1986 is also significant in that it is the year Canseco hit the scene. Then he was joined by Mark McGwire. You had the Bash brothers and those awesome A’s teams of the late 80’s. It was the first time I paid any attention to a team other than the Indians. I always rationalized it by saying that I liked them because Tony Bernazard was my favorite player on Cleveland and now he was an A, but that was bull. I liked them because of Canseco and McGwire. And I liked Canseco and McGwire because their cards were worth a lot.

That’s right. When I started out as a kid, I was one of Gellman’s Second world Collectors. I would bust wax just to get the ‘hits’ and the ‘hits’ were whatever Beckett told me they were. I had no interest in anything else. I don’t remember if I got excited to get Indians or not, to tell you the truth. I never completed a set. I don’t remember ever WANTING to complete a set. I had no interest in a card unless it was worth money. I look back on it and it makes me sad.

Well, I collected for a few years and then I stopped around 1990, judging by my collection. Great. 1986-1990. The best years for collecting. Can anyone tell me where I can get some 1989 Topps?

I guess I stopped because I got to high school. I was a lot busier and lost interest. I suspect it’s because it didn’t make you any more popular with the girls so what was the point? If only someone would have told that girls are also not impressed my card tricks, or with the fact that I can do a Rubik's Cube in under a minute, college may have been a much more interesting time. (Why aren’t girls impressed by card tricks?)

Well, I must have picked up the occasional pack from time to time because my collection had a smattering of cards, but I don’t have any recollection of where they came from. I went to college. I went to dental school. I got married. I moved a few times. Yada, yada, yada…

And then something interesting happened. My dad basically said: “Mike, come on over and get all of your old crap out of my basement. And take you brother’s crap too.” So I did. Along with all of my boxes of forgotten baseball cards. What happened next? Well, I did what any other 33 year old husband with a pregnant wife would do. I decided that they needed to immediately be sort, sorted again, re-organized and re-sorted. Then they needed to be documented and put into a list that could be easily referred to. There was nothing more important than to finally accomplish this task. Complete and total baseball card collection organization, at last.

So, I did what anyone in my shoes would do. I ran out and bought a Beckett. I was very surprised to find out that my entire collection took up about 2 pages in a phone book sized Beckett. And, where the hell did all of the arrows go? What is all of this stuff? Why does 2005 take up 45 pages? Who the hell is Colby Ramus and why the hell would someone pay $100 for his Topps Chrome Update Black Refractor? What the hell is Chrome? What the hell is a refractor? Why is my set of 1988 Donruss worth less than my parents paid for it 20 years ago?
****
§ HOW TO COMPLETE THIS TASK
Answer these from the page excerpt on collecting baseball cards:
(a) Which player does the writer name as their favorite on Cleveland?
(b) Around what year did the writer stop collecting, judging by the collection?
(c) About how many pages of the Beckett did the writer's entire collection take up?
****
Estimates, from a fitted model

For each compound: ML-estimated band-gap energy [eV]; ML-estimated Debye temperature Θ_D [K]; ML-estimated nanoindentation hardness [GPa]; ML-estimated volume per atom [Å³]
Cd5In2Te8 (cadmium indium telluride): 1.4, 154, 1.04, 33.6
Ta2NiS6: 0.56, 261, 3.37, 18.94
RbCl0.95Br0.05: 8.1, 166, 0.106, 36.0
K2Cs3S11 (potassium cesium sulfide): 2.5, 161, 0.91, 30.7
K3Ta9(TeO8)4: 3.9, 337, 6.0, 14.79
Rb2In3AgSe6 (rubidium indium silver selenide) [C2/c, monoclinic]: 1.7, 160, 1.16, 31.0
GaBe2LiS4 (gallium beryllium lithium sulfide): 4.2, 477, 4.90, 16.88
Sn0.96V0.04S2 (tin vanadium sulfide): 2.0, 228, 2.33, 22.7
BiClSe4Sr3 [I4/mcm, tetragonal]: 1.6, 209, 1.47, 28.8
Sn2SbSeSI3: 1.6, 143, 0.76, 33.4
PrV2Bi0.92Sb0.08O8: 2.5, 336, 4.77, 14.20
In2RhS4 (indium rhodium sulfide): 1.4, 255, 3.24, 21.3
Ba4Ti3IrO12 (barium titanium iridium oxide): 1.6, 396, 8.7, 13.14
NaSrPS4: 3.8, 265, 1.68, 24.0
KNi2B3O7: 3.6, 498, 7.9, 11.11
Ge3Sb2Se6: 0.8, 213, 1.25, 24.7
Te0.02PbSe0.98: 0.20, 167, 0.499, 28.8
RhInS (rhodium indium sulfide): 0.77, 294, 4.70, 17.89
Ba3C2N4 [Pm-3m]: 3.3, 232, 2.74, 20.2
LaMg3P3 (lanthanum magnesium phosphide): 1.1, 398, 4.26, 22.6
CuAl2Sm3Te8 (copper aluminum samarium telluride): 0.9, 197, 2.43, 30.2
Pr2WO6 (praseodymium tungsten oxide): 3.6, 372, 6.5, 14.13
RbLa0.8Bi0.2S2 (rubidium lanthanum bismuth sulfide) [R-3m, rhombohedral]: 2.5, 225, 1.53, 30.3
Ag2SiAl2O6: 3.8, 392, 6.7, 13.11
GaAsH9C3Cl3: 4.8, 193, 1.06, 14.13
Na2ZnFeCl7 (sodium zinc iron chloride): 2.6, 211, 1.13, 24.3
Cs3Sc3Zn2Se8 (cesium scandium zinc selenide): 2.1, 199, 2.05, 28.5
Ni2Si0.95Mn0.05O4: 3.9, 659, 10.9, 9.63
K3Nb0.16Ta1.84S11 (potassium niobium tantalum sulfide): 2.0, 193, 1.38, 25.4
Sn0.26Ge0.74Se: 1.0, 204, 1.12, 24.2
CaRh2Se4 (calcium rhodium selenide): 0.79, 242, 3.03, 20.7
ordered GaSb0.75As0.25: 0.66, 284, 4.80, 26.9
****
§ EXERCISE RESPONSE
(a) Tony Bernazard
(b) 1990
(c) About 2 pages